Sunday, December 5, 2010

Critical Reading Response #4

Alexandra Neel’s “The Photography of Antarctica:  Virginia Woolf’s Letters of Discovery” offers up specific scenes from Virginia Woolf’s To the Lighthouse in order to capture how these scenes speak in the language of photography, and in doing so, connect back to Woolf’s letters (diary entries, autobiographical writings, etc.), as well as their associations to historical moments of (attempted and/or successful) conquests and global exploration.  What emerges from Neel’s research is new, interconnected way of thinking about Woolf’s imagery and textual decisions in terms of craft:  Woolf’s use of photographic language in To the Lighthouse has the power to recall specific events in human history that lay outside of the narrative, fictional world Woolf has created.

For Neel, Mr. Ramsay’s musings in “The Window,” herald the polar expeditions of Scott and Shackleton.   When Mr. Ramsay mentally explores the workings of his mind, Woolf employs the language of photography, and in some passages, the photographic language is quite explicit, as if Woolf is prodding the reader to read her text as a series of still images that capture life.  Neel also connects Mr. Ramsay’s though processes to a particular genre/style of photography:  positivist photography, which is often paired with travel.  In addition, and perhaps most compelling for reading Mr. Ramsay’s character, is Neel’s connection between failed Antarctic expeditions (Ramsay sees himself as Scott) and Mr. Ramsay’s inability to think outside of a linear pattern.  In this, Neel refers to Mr. Ramsay’s thinking about thinking in terms of a piano’s keyboard and the alphabet.  While both are constructed of tinier units (notes, letters) which create the whole, most people use these components in concert to either play a song or write/speak/read.  Mr. Ramsay, as Neel notes, simply recites the alphabet in order (and in doing so, still cannot reach “R”) or plays the notes of a scale (instead of striking harmonious chords).  In this way, we see Mr. Ramsay’s limitations and his inability to function outside what is linear. 
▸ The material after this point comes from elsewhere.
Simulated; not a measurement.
{"formula": "Ge", "space_group": "Fd-3m", "property": "point defect", "of": {"defect": "Sb on Ge's site"}, "method": {"name": "r²SCAN supercell at one k-point, searched from several starting structures in PBEsol, corrected for its size, and set against HSE06's band edges, with the energies of the states that are stable or nearly so from a larger supercell of 128 atoms", "program": "VASP 6.6.1, with our DFT code for the band edges and the permittivity, and pydefect 0.10.1 for the correction", "known_error": "Twenty donors' levels were 0.15 eV from measured ones on average, but the seven deeper than 0.1 eV were 0.4 off and the worst 1.4; formation energies were 0.5 eV off for Schottky and Frenkel pairs, nearly all in halides, and a like calculation of neutral oxygen vacancies was 0.8 eV off; those tests had no larger supercell. This method failed a later check on impurities in Ge, which was that check's only host with a gap under 1 eV. It missed 7 of 21 measured levels, and we allowed at most a fifth. With each missed one put at a band edge, it was off by 24% of the gap on average, and a guess of mid-gap by 23%. That leaves out 9 more, which it hadn't settled or hadn't been run for."}, "caution": "Some of these results are doubtful; see the notes after them.", "values": {"host_band_gap_eV": 0.77, "stable_charges": [1, 0], "further_charges_may_be_stable": true, "transition_levels": [{"charges": "+1/0", "above_valence_band_eV": 0.76, "below_conduction_band_eV": 0.0, "kind": "shallow donor"}], "formation_energy_with_fermi_level_at_valence_band_top_eV": {"+1": 0.39, "0": 1.16, "-1": 2.57}, "formation_energy_with_fermi_level_in_mid_gap_eV": 0.77, "growth_for_these_energies": {"favours_the_defect": "most", "chemical_potentials_from_elements_at_0_K_eV": {"Sb": 0.0, "Ge": 0.0}, "in_equilibrium_with": ["elemental Sb"]}}, "measured": ["Measured on Ge (diamond, Fd-3m): defect level below the conduction band 0.0096 eV (for Sb, donor).", "Measured on Ge (Fd-3m): defect level below the conduction band 9.6 meV, or 0.0096 eV (for Sb, donor ground state).", "Measured on Ge (diamond, Fd-3m): defect level below the conduction band 0.01 eV (for Sb, donor).", "Measured on Ge (Fd-3m): defect level below the conduction band 0.0097 eV (for Sb, 300 K, donor)."], "structure": {"origin_choice": 2, "cell": {"a": 5.673}, "sites": [["Ge", "8a", 0.125, 0.125, 0.125]], "relaxed_in": "r²SCAN", "starting_structure": "a measured one from the Crystallography Open Database"}, "ground_state": {"method": "r²SCAN", "program": "our DFT code", "energy_above_hull_meV_per_atom": 0, "magnetic_order": "none"}, "notes_on_the_results": {"notes": ["Charges from +1 to −1 were calculated, in a supercell of 54 atoms whose images lie 12.0 Å apart. There, at one mean-value k-point, away from Γ, VASP relaxed ten defect structures with PBEsol, and then, with r²SCAN, the best at each charge that the defect held. A relaxation stops, often at its first step in the second functional, once it is predicted to gain under 4 meV more in the first or 8 meV in the second, and that gain is counted. One that runs out of steps may have up to 50 meV left. The size correction (after Kumagai and Oba) uses a static permittivity of 17.5. Across a direct gap of only 0.37 eV that permittivity may be too large, and so the correction too small.", "Aligned by the mean electrostatic potential, HSE06's valence-band top lies 0.12 eV below r²SCAN's, and its conduction-band bottom 0.24 eV above r²SCAN's, whose gap is 0.41 eV with the supercell's settings. Unless it is said below, a deep level stays put while those edges move, so its depth changes by that edge's shift.", "With r²SCAN, VASP also relaxed the states that are stable or nearly so in a larger supercell, of 128 atoms whose images lie 16.0 Å apart, and corrected them likewise. That changed their energies by −0.02 eV at +1. The results include those changes, while the structures and any other state's energy are the first cell's. Counting from the valence-band top, the first cell alone gave (+1/0) shallow, under 0.01 eV from the conduction-band bottom by a hydrogen-like model.", "The level (+1/0) is shallow: no deeper state of its electron was found by a search that began in PBEsol, and a hydrogen-like model with a calculated band mass of 0.048 free-electron masses binds it by under 0.01 eV. No negative state was found to be stable in the gap (though the crossing (+1/−1) lies only 0.32 eV inside the conduction band).", "At a charge of +1, it has 4 Ge at 2.62 Å, where Ge had 4 Ge at 2.46 Å.", "At a charge of −1 it or the atoms near it can rearrange, but the best such structure that was found misses being stable by 0.65 eV where it comes nearest: it has 3 Ge at 2.63 to 2.67 Å, where Ge had 4 Ge at 2.46 Å, and lies 0.5 Å off the site, and one Ge atom has moved 1.4 Å away from the defect's site.", "These energies put the crystal 1 meV per atom above its competing phases of other formulas, which is within the functional's error, so it is taken as level with them, which narrows the chemical potentials' range or fixes them.", "A DX centre isn't ruled out, since the search has missed that deep state of charge −1 in other such donors. With so narrow a gap in r²SCAN the bands are far from parabolic, so the band mass is rough, and so is a shallow level's depth. Only the nearest neighbours are listed, so longer bonds may be left out.", "The remaining notes are on the crystal's structure and ground state.", "In r²SCAN, a gap as narrow as this crystal's is often half the real one, or less."]}, "run_times": {"this_property": ["Our DFT code, r²SCAN single point (2 atoms, 6×6×6 k-mesh): 4 s on 4 vCPUs (Intel Xeon).", "Our DFT code, HSE06 single point with band energies (2 atoms, 7×7×7 k-mesh, bands at 3 k-points): 10 s on 16 vCPUs (AMD EPYC).", "Our DFT code, r²SCAN single point with band energies (2 atoms, 7×7×7 k-mesh, bands at 4 k-points): 5 s on 4 vCPUs (Intel Xeon).", "Our DFT code, r²SCAN DFPT Γ-point phonons, permittivity and Born charges with their ground state (2 atoms, 9×9×9 k-mesh, 9×9×9 k-mesh for the density and further k-points of its own for the field's response): 20 s on 4 vCPUs (Intel Xeon).", "pydefect, finite-size charge corrections, 10 runs: 2 to 3 s each on 4 vCPUs (AMD EPYC), summing to 22 s.", "Its runs, timed or not, include those on the perfect crystal, and any on an element, but not those behind its hull of competing phases."]}}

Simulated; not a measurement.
{"formula": "K2NaFeO3", "space_group": "Cmme", "property": "magnetic ordering temperature, exchange couplings and magnons", "method": {"name": "r²SCAN linear response, with a classical Monte Carlo", "program": "The DFT code and UppASD 6.0.2", "known_error": "On insulators it came within a fifth of the measured ordering temperature for 10 of 16 in our first test, but within a quarter for only 3 of 11 in a second, where it gave 0.5 to 5 times the measured one."}, "notes": ["The spins are turned slightly, with all the electrons free to relax, and the energy is mapped on E = −Σ J e·e over pairs of unit vectors, so a positive J favours parallel spins.", "The magnons are from linear spin-wave theory without anisotropy.", "The response is on a k-mesh of 45 points, with 292 empty bands and a smearing of 0.05 eV.", "The response leaves out the U with which the crystal was relaxed.", "The Curie–Weiss temperature is much rougher than an ordering temperature, and can have the wrong sign where couplings compete.", "A coupling's neighbours are the number of such pairs that an atom of its first site has, on average.", "With the same couplings, quantum spins S would have mean-field and Curie–Weiss temperatures (S + 1)/S times as large as these classical ones.", "For Cr, Mn, Fe and Ni, r²SCAN's couplings are about 1.1 to 1.7 times too strong (judging by Alaei et al., arXiv:2504.15764). Classical spins order too low, which partly hides that in the temperature.", "An element's sites are numbered as they come in the structure.", "The remaining notes are on the crystal's structure and ground state.", "In our tests on oxides, the gap in r²SCAN with a U missed measured ones by 0.5 eV on average, and was about as often too wide as too narrow.", "r²SCAN+U can choose the wrong magnetic order, or give one to a crystal that really has none."], "structure": {"cell": {"a": 6.209, "b": 10.982, "c": 6.671}, "sites": [["K", "4a", 0.25, 0, 0], ["K", "4g", 0, 0.25, 0.3433], ["Na", "4b", 0.25, 0, 0.5], ["Fe", "4g", 0, 0.25, 0.8342], ["O", "4e", 0.25, 0.25, 0], ["O", "8m", 0, 0.1063, 0.6862]], "relaxed_in": "r²SCAN+U (U = 2.5 eV on Fe)", "starting_structure": "a calculated one from the Materials Project"}, "values": {"neel_temperature_K": 140, "mean_field_temperature_K": 821, "curie_weiss_temperature_K": -816, "model_keeps_the_order": true, "magnon_bandwidth_meV": 90, "fastest_magnon_speed_km_per_s": 42, "slowest_magnon_speed_km_per_s": 8.5, "mean_spins_with_what_they_induce_μB": {"Fe": 4.75}, "chief_couplings": [{"pair": "Fe–Fe", "distance_Å": 3.81, "neighbours": 2, "spins": "opposed", "J_meV": -104.3}, {"pair": "Fe–Fe", "distance_Å": 6.31, "neighbours": 4, "spins": "opposed", "J_meV": -0.25}, {"pair": "Fe–Fe", "distance_Å": 7.07, "neighbours": 2, "spins": "opposed", "J_meV": -1.0}]}, "ground_state": {"method": "r²SCAN+U", "program": "dft", "energy_above_hull_meV_per_atom": 0, "magnetic_order": "antiferromagnetic"}, "notes_on_the_results": {"notes": ["In this calculation it is an insulator. The moment on O2 (0.22 μB) counts as induced, and not as a spin.", "All of one atom's couplings add up to: Fe +212 meV. In such a sum each counts as positive where it favours this order. The model fades them out between 7 and 14 Å, and each sum is of the faded ones, though the chief couplings are given whole. In the model, parallel spins lie 212 meV per spin above this order, with the structure held.", "In the model this order is stable against every small turn, so no spiral, canting or other order lies lower."]}, "run_times": {"this_property": ["r²SCAN single point (28 atoms, 45 k-points, spin-polarised, light settings): 10 s on 16 vCPUs (AMD EPYC).", "r²SCAN single point with exchange couplings (28 atoms, 45 k-points, spin-polarised): 3.0 min on 16 vCPUs (AMD EPYC).", "UppASD, classical Heisenberg Monte Carlo temperature scan with the model's ground state and spin waves (4 spins and 192 couplings per cell, supercells of some thousands of spins): 20 s on 16 vCPUs (Intel Xeon).", "Together these used 57 vCPU-minutes."]}}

For Mrs. Ramsay, in contrast to Mr. Ramsay, Neel notes that Mrs. Ramsay’s writing references experimental photography.  In doing so, Mrs. Ramsay is posited as being a definite contrast to Mr. Ramsay:  Mrs. Ramsay can move beyond the linear.  Mrs. Ramsay can play a song, whereas Mr. Ramsay can only regurgitate scales.  And, as Lily Briscoe reveals, it is Mrs. Ramsay who makes life stand still, much like photographers do.  (Is there another connection to exploration, one that isn’t mentioned in Neel’s article?  As Dr. Sparks has pointed out, Lily Bristow and Leslie Stephen were both mountaineers during the 19th century.  There are numerous photographs of these Victorian mountain climbers.)

In “Time Passes,” Neel explores how the near absence of humans shows the pictures of the world after an empire is over.  In this section, Woolf and Neel both return to the ideas of exploration and conquest.  Here, Neel connects “Time Passes” (and Woolf’s diary entry in which she describes this passage as “eyeless”) to photograms (“cameraless photographs”) which are developed using light-and-photo-sensitive paper and, most often, sunlight or darkroom techniques.  As Neel divulges, humans are very nearly absent from “Time Passes” in such a way that reflects photograms.  Additionally, the need for light in order for photograms to develop is represented in “Time Passes;” light itself becomes a central figure in this section.  This section also redirects the reader’s attention to history through its use of icons of imperialism. 

Alexandra Neel’s article is fascinating and raises multiple questions of intrigue.  I personally wish I had read this article earlier in the semester.  I feel it could have potentially redirected my own research project.  


Work Cited:

Neel, Alexandra.  "The Photography of Antarctica:  Virginia Woolf's Letters of Discovery."  Woolf and the Art of Exploration:  Selected Papers from the 15th International Conference on Virginia Woolf.  Ed. Helen Southworth and Elisa Kay Sparks.  Clemson University Digital Press, 2006.  203-211.  Print.